Everyone seems to want to dump on it.
Now, could the whole story, from the prequels to the sequels, have been put together better? Yeah, probably. No movie is ever going to be perfect. Would Lucas have been able to do it? Maybe. Who knows?
But man, everyone hates that part of the movie. I mean, everyone who hates the movie seems to particularly have it in for that part of the movie. Maybe because it showcases Rose’s whole character and motivation in a way they didn’t like, maybe because it represents a nonsensical tangent and the beginning of the whole plan falling apart … don’t know.
But for me, this scene was an absolute highlight. We finally get to see where the actual “star wars” are coming from. It was a comment on present-day politics (and by present-day, I mean the state of affairs that has been carrying on since before A New Hope was even made), and the perpetual war that cares nothing for loyalties or ideologies, just as long as the powerful remain powerful and the wealthy remain wealthy. It peeled off the shiny skin of the space fantasy and showed the bleeding truth underneath, that maybe few of us wanted to confront.
Because Star Wars, despite having “wars” right there in the name, was bright and fun and adventurous. It was heroic and filled with magic and glory. It didn’t really give the impression that war was an abomination, as long as it was a war against absolute irredeemable textbook evil. And that is getting harder and harder to convince us of. Isn’t it?
And the casino scene, for anyone still wondering how there can still be planet-sized death machines after the Empire was “destroyed” … it showed us how. And it was very uncomfortable because it was so very familiar.
And the probably Force-sensitive kid. So understated, but just left in there as a cute circle-back to Anakin Skywalker in Watto’s junkyard.
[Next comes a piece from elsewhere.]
Learned estimates of DFT results for real and hypothetical materials (not simulated directly):

When GeTe(11-20) [R3m] grown on SrSe(100) [Fm-3m] is calculated with ML-r²SCAN+rVV10 (remark: this method failed a lab check), the work of separation per unit area is 0.41 J/m^2. We ran ML-r²SCAN+rVV10 on VIr3(100) [Pm-3m] grown on CoSn2(100) [I4/mcm] (remark: this method failed a lab check) and found that its work of separation per unit area is 3.50 J/m^2. When KH(100) [Fm-3m] grown on WSi2(001) [I4/mmm] is calculated with ML-r²SCAN+rVV10 (remark: this method failed a lab check), the work of separation per unit area is 0.87 J/m^2. We ran ML-r²SCAN+rVV10 on Co2MnSi(111) [Fm-3m] grown on Si(100) [Fd-3m] (remark: this method failed a lab check) and found that its work of separation per unit area is 4.08 J/m^2. We ran ML-r²SCAN+rVV10 on Im-3m W(110) on I-42d MgSiAs2(110) (remark: this method failed a lab check) and found that its work of separation per unit area is 2.86 J/m^2. We ran ML-r²SCAN+rVV10 on TiNiSn(100) [F-43m] grown on MoTe2(0001) [P63/mmc] (remark: this method failed a lab check) and found that its work of separation per unit area is 1.02 J/m^2. We ran ML-r²SCAN+rVV10 on Pnma PbCl2(100) on Fm-3m TmN(100) (remark: this method failed a lab check) and found that its work of separation per unit area is 0.52 J/m^2. We ran ML-r²SCAN+rVV10 on Ca3Ti2O7(110) [Cmc21] grown on Ge(110) [Fd-3m], lattice match 2 (remark: this method failed a lab check) and found that its work of separation per unit area is 1.10 J/m^2. We ran ML-r²SCAN+rVV10 on Ca3SiO(110) [Pnma] grown on Mo3Ge(111) [Pm-3n] (remark: this method failed a lab check) and found that its work of separation per unit area is 2.56 J/m^2. When AlInN2(110) [Pmc21] [wurtzite (10-10)] grown on MgPSe3(0001) [R-3] is calculated with ML-r²SCAN+rVV10 (remark: this method failed a lab check), the work of separation per unit area is 0.36 J/m^2. We ran ML-r²SCAN+rVV10 on Fm-3m LuN(100) on P212121 BaSiO3(001) (remark: this method failed a lab check) and found that its work of separation per unit area is 0.81 J/m^2. We ran ML-r²SCAN+rVV10 on CaF2(110) [Fm-3m] grown on MoTe2(0001) [P63/mmc], lattice match 2 (remark: this method failed a lab check) and found that its work of separation per unit area is 0.28 J/m^2. When AlInN2(110) [Pmc21] [wurtzite (10-10)] grown on GaAs(111)A [F-43m], lattice match 2 is calculated with ML-r²SCAN+rVV10 (remark: this method failed a lab check), the work of separation per unit area is 1.83 J/m^2. We ran ML-r²SCAN+rVV10 on Im-3m Li(110) on Imm2 SrSi6N8(100) (remark: this method failed a lab check) and found that its work of separation per unit area is 2.29 J/m^2. We ran ML-r²SCAN+rVV10 on AlB2(0001) [P6/mmm] grown on Bi2O2Se(103) [I4/mmm] (remark: this method failed a lab check) and found that its work of separation per unit area is 1.49 J/m^2. We ran ML-r²SCAN+rVV10 on Sc2O2S(0001) [P63/mmc] grown on ZnTe(100) [F-43m] (remark: this method failed a lab check) and found that its work of separation per unit area is 0.46 J/m^2. When Te2O5(001) [P21] grown on ScAl3(110) [Pm-3m] is calculated with ML-r²SCAN+rVV10 (remark: this method failed a lab check), the work of separation per unit area is 3.36 J/m^2. We ran ML-r²SCAN+rVV10 on Fm-3m K2SnCl6(111) on Fm-3m NaCl(100) (remark: this method failed a lab check) and found that its work of separation per unit area is 0.26 J/m^2. When Nb3Sn(100) [Pm-3n] grown on Co(100) [Fm-3m], lattice match 2 is calculated with ML-r²SCAN+rVV10 (remark: this method failed a lab check), the work of separation per unit area is 4.02 J/m^2. When Fm-3m InTe(110) on Fm-3m CaS(100) is calculated with ML-r²SCAN+rVV10 (remark: this method failed a lab check), the work of separation per unit area is 0.37 J/m^2. We ran ML-r²SCAN+rVV10 on BaF2(111) [Fm-3m] grown on MoTe2(0001) [P63/mmc] (remark: this method failed a lab check) and found that its work of separation per unit area is 0.27 J/m^2. When Si(111) [Fd-3m] grown on Si(111) [Fd-3m], lattice match 2 is calculated with ML-r²SCAN+rVV10 (remark: this method failed a lab check), the work of separation per unit area is 3.02 J/m^2. We ran ML-r²SCAN+rVV10 on GaSb(110) [F-43m] grown on SrTiO3(110) [Pm-3m] (remark: this method failed a lab check) and found that its work of separation per unit area is 0.65 J/m^2. We ran ML-r²SCAN+rVV10 on P63/mmc Sr(0001) on Fm-3m NaBr(100) (remark: this method failed a lab check) and found that its work of separation per unit area is 0.25 J/m^2. We ran ML-r²SCAN+rVV10 on ScNbO4(110) [P2/c] grown on ZrO2(110) [Fm-3m] (remark: this method failed a lab check) and found that its work of separation per unit area is 2.72 J/m^2. We ran ML-r²SCAN+rVV10 on Cr5B3(001) [I4/mcm] grown on LaAlO3(01-12) [R-3c] (remark: this method failed a lab check) and found that its work of separation per unit area is 2.17 J/m^2. When BaSiF6(11-20) [R-3m] grown on GeAsSe(001) [Pnna] is calculated with ML-r²SCAN+rVV10 (remark: this method failed a lab check), the work of separation per unit area is 0.25 J/m^2. We ran ML-r²SCAN+rVV10 on Fm-3m ThO2(110) on Im-3m W(110) (remark: this method failed a lab check) and found that its work of separation per unit area is 1.83 J/m^2. When Cmcm NbB(010) on Pm-3m Po(100) is calculated with ML-r²SCAN+rVV10 (remark: this method failed a lab check), the work of separation per unit area is 3.00 J/m^2. We ran ML-r²SCAN+rVV10 on Cu(111) [Fm-3m] grown on Ti5Si4(001) [P41212] (remark: this method failed a lab check) and found that its work of separation per unit area is 3.22 J/m^2. We ran ML-r²SCAN+rVV10 on Fm-3m HoAs(100) on I-42m Cu2ZnGeS4(001) (remark: this method failed a lab check) and found that its work of separation per unit area is 0.96 J/m^2. We ran ML-r²SCAN+rVV10 on Dy2O3(110) [Ia-3] grown on AgGaS2(101) [I-42d] (remark: this method failed a lab check) and found that its work of separation per unit area is 1.19 J/m^2.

Could I have liked it more? Absolutely. The whole movie could have been about the search for this mysterious insider who was going to help the Resistance, and the duplicity of Del Toro’s character as a subversion (since we’re demonising subversion and also comparing The Last Jedi with The Empire Strikes Back) of Lando’s arc. They could have left out a bunch, and just had this. And woven the true puppetmasters of the Senate, the Jedi, the Sith, the Empire, the First Order, the Resistance, and all the guilds, the Kamino, the Techno Union … woven it into the story to show there’s something dark underneath the gaudy tapestry.
They could have tied it more into the weapons and guilds and organised crime rings shown in Solo. Even the powerful lobbies of the prequel movies, like the Trade Federation (and the Techno Union, like I say). They could have done a bunch with it.
But I absolutely didn’t hate that scene. To me, it was finally getting around to the point of the whole franchise. Here we have the head of the snake, the true power behind the whole “Star Wars” idea. It’s all about wars. In the stars. And these are the originators. Not the Jedi, not the Sith, not the tired old sorcerers and their ways. It’s the Tarkins who truly rule that galaxy far, far way.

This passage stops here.